The lack of 3G is no longer relevant in my opinion now that I have a smart-phone that can Wifi-tether.  If I plug the phone into the USB port of the tablet it charges too.  If you read the various websites of the PoV Mobii you can read up on how to connect your 3G dongle or how to change the USB port from Host mode to Client mode.  I never bothered with either.

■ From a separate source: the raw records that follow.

Ga 4.434 8.479 6.248
Ga 6.825 0.746 6.797
Ga -1.228 2.262 6.797
Ga 1.564 3.777 6.797
Ga 4.356 5.293 6.797
Ga -3.697 6.809 6.797
Ga -0.904 8.325 6.797
N 3.105 0.939 6.881
N 5.897 2.455 6.882
N -2.155 3.97 6.882
N 0.637 5.486 6.881
N 3.429 7.002 6.881
N -4.624 8.518 6.881
N 7.118 0.207 8.729
N -0.935 1.723 8.729
N 1.857 3.238 8.729
N 4.649 4.754 8.729
N -3.404 6.27 8.729
N -0.612 7.786 8.729
Ga -0.011 0.02 8.779
Ga 2.781 1.536 8.779
Ga 5.574 3.052 8.779
Ga -2.48 4.567 8.779
Ga 0.313 6.083 8.779
Ga 3.105 7.599 8.779
N 1.699 0.199 9.649
Ga 8.215 1.515 9.622
N 4.491 1.715 9.649
Ga 0.163 3.03 9.622
N 7.283 3.232 9.65
Ga 2.955 4.546 9.622
N -0.77 4.747 9.649
Ga 5.747 6.062 9.622
N 2.023 6.262 9.649
Ga -2.306 7.577 9.622
N 4.815 7.778 9.649
Ga 0.486 9.093 9.622
Ga 1.393 0.761 11.503
N 8.528 0.969 11.489
Ga 4.186 2.28 11.504
N 0.464 2.471 11.479
Ga 6.984 3.784 11.507
N 3.243 3.987 11.487
Ga -1.071 5.3 11.507
N 6.048 5.501 11.476
Ga 1.721 6.816 11.507
N -2.003 7.019 11.477
Ga 4.507 8.344 11.506
N 0.794 8.536 11.476
Ga 6.814 0.781 12.342
Ga 4.334 5.324 12.336
Ga 7.128 6.841 12.335
Ga -0.917 8.357 12.334
N 3.093 0.963 12.392
Ga -1.223 2.303 12.39
N 5.88 2.479 12.4
Ga 1.525 3.797 12.381
N 8.675 3.994 12.392
N 0.624 5.512 12.395
N 3.416 7.03 12.405
N 6.205 8.544 12.399
N 7.132 0.184 14.24
N 4.661 4.735 14.235
N 7.452 6.244 14.229
N -0.59 7.759 14.228
Ga -0.002 0.003 14.314
Ga 2.796 1.52 14.301
N -0.908 1.718 14.279
Ga 5.592 3.027 14.327
N 1.846 3.212 14.263
Ga -2.447 4.531 14.313
Ga 0.317 6.027 14.318
Ga 3.115 7.568 14.333
Ga 2.869 4.689 14.842
Ga -2.378 7.717 14.833
Ga 5.343 0.148 14.851
Ga 8.139 1.667 14.869
Ga 5.668 6.213 14.854
N 1.706 0.199 15.115
N 4.485 1.719 15.134
N 7.277 3.248 15.131
N -0.779 4.747 15.12
N 2.013 6.262 15.143
N 4.814 7.787 15.146
Ga 0.113 3.124 15.155
H 8.975 0.45 16.722
H 2.365 1.775 16.987
H 2.532 3.543 17.076
H 8.341 2.1 17.224
N 0.546 2.837 17.3
H 0.645 4.959 17.278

Here is some other cool software I installed on the device:

  • Amazon Kindle & Aldiko for a bit of reading.  Having my own book with me is great 🙂
  • Firefox 4 Mobile (Beta 5 or later) Excellent browser with Sync support.  The new béta 5 release of v4 mobile is absolutely a pleasure to work with.  Too bad it misses flash support but I’m sure it will arrive sooner or later.
  • Astro File Manager so you can browse your file system and so on.  Make sure to also install the networking, SMB, SSH/SFTP modules so you can browse your remote (Linux) PCs.
  • Advanced Task Killer Froyo: Especially in the beginning when you’re testing every new piece of software out there when none of it was designed to run on a dual core or on a 10″ screen it can be quite handy to kill all programs with one finger swipe.  Kill everything before running intensive games like a few of the ones listed below.
  • Better terminal emulator Pro: It doesn’t make a lot of sense to have on a phone but with a tablet and a USB keyboard at hand it can be surprisingly useful. BTEP also has support for scp, ssh and other useful commands so you can copy files the way you know you like it.  Heck, I was Unix sys-admin for Volvo in a previous life and Android is a Unix machine.
  • QuickPic : For picture viewing. The built-in software works for file viewing and looks very fancy.  It just seems to choke on large volumes of images.
  • z4root (see download link at the bottom of the post) to root your device.  You know you want to 🙂  Goes nicely with “Uninstaller for root” to remove unwanted built-in apps like “e-Mail” and so on.
  • Google Maps : I installed it of-course, but I don’t use it that much.
  • Rock Player: This media player handles all possible file formats so you don’t have to convert the HD movies on your hard disk or thumb drive.  Copy them over and watch them when you feel like it.
  • Adobe Reader: Nicely renders PDFs with very good performance. (almost immediately with quick page-turning)
  • Skype: works great but unfortunately without video. I removed it because people would ping me while reading a book.
  • Seesmic can be used for Twittering.  Tweetdeck thinks for some reason it can’t run on the tablet. (lazy developers I tell you)  Again, I un-installed twitter from this device.  It’s not because you can that you should install this sort of thing 🙂

These were some apps you can start with.  Please note that Android 2.2 isn’t very good for multi-tasking and multi-media yet.  It tries to do too many background tasks.  If you don’t want to be disturbed with any of that (what the default should be), turn off background synchronization in the settings.  It helps out a lot with responsiveness in the games listed next.  Updates for this device were promised in the form of Android 2.3 in the coming months so I’m sure that this situation will improve soon.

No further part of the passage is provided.